WHAT IS REQUIRED :: Copy the lines below exactly. Start at the first and finish with the line containing "With HSE06, we obtain for monoclinic TiNbVO6".

DATA RECORDS ::
• • •

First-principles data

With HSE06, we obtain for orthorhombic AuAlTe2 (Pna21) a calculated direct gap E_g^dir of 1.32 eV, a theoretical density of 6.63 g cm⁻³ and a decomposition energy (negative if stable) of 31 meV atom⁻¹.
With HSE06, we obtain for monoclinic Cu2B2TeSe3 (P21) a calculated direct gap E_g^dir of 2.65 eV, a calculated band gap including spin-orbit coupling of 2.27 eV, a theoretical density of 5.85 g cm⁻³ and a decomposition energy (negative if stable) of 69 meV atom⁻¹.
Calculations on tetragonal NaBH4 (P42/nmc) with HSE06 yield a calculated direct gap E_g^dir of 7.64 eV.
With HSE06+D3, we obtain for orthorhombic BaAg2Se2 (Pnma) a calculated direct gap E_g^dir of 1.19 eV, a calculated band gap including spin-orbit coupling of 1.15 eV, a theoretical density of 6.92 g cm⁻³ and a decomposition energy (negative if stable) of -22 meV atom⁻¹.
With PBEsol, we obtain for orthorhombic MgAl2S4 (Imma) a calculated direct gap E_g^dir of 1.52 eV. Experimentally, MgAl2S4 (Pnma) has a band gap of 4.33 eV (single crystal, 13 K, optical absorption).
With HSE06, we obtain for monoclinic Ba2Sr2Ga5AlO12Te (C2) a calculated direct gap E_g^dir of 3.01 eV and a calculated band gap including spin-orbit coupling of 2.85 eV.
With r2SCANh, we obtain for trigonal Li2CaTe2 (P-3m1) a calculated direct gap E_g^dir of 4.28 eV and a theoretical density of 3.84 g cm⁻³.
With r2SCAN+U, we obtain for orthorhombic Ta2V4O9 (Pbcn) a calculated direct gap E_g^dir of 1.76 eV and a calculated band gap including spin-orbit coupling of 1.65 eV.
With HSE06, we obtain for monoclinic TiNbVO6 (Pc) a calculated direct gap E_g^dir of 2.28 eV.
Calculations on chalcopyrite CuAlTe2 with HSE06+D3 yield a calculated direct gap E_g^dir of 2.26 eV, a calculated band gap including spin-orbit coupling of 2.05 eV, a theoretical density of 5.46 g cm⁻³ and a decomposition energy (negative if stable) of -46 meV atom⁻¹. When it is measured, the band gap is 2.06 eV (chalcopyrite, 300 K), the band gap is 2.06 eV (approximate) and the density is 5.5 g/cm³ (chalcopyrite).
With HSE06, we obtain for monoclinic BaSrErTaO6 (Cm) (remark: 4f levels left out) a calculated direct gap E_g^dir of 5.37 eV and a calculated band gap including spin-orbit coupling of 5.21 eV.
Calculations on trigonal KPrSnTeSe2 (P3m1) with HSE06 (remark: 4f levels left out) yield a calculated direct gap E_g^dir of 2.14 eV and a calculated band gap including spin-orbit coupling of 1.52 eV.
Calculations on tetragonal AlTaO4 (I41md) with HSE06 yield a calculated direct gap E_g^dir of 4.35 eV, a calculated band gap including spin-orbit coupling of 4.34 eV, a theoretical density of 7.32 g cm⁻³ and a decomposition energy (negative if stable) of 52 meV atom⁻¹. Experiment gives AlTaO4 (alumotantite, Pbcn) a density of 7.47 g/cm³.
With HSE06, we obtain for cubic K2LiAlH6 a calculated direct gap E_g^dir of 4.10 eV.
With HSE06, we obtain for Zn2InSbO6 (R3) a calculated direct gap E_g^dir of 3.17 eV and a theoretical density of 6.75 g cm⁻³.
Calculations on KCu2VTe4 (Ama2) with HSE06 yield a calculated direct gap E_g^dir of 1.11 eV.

• • •

ANSWER SPACE ::
First-principles data

With HSE06, we obtain for orthorhombic AuAlTe2 (Pna21) a calculated direct gap E_g^dir of 1.32 eV, a theoretical density of 6.63 g cm⁻³ and a decomposition energy (negative if stable) of 31 meV atom⁻¹.
With HSE06, we obtain for monoclinic Cu2B2TeSe3 (P21) a calculated direct gap E_g^dir of 2.65 eV, a calculated band gap including spin-orbit coupling of 2.27 eV, a theoretical density of 5.85 g cm⁻³ and a decomposition energy (negative if stable) of 69 meV atom⁻¹.
Calculations on tetragonal NaBH4 (P42/nmc) with HSE06 yield a calculated direct gap E_g^dir of 7.64 eV.
With HSE06+D3, we obtain for orthorhombic BaAg2Se2 (Pnma) a calculated direct gap E_g^dir of 1.19 eV, a calculated band gap including spin-orbit coupling of 1.15 eV, a theoretical density of 6.92 g cm⁻³ and a decomposition energy (negative if stable) of -22 meV atom⁻¹.
With PBEsol, we obtain for orthorhombic MgAl2S4 (Imma) a calculated direct gap E_g^dir of 1.52 eV. Experimentally, MgAl2S4 (Pnma) has a band gap of 4.33 eV (single crystal, 13 K, optical absorption).
With HSE06, we obtain for monoclinic Ba2Sr2Ga5AlO12Te (C2) a calculated direct gap E_g^dir of 3.01 eV and a calculated band gap including spin-orbit coupling of 2.85 eV.
With r2SCANh, we obtain for trigonal Li2CaTe2 (P-3m1) a calculated direct gap E_g^dir of 4.28 eV and a theoretical density of 3.84 g cm⁻³.
With r2SCAN+U, we obtain for orthorhombic Ta2V4O9 (Pbcn) a calculated direct gap E_g^dir of 1.76 eV and a calculated band gap including spin-orbit coupling of 1.65 eV.
With HSE06, we obtain for monoclinic TiNbVO6 (Pc) a calculated direct gap E_g^dir of 2.28 eV.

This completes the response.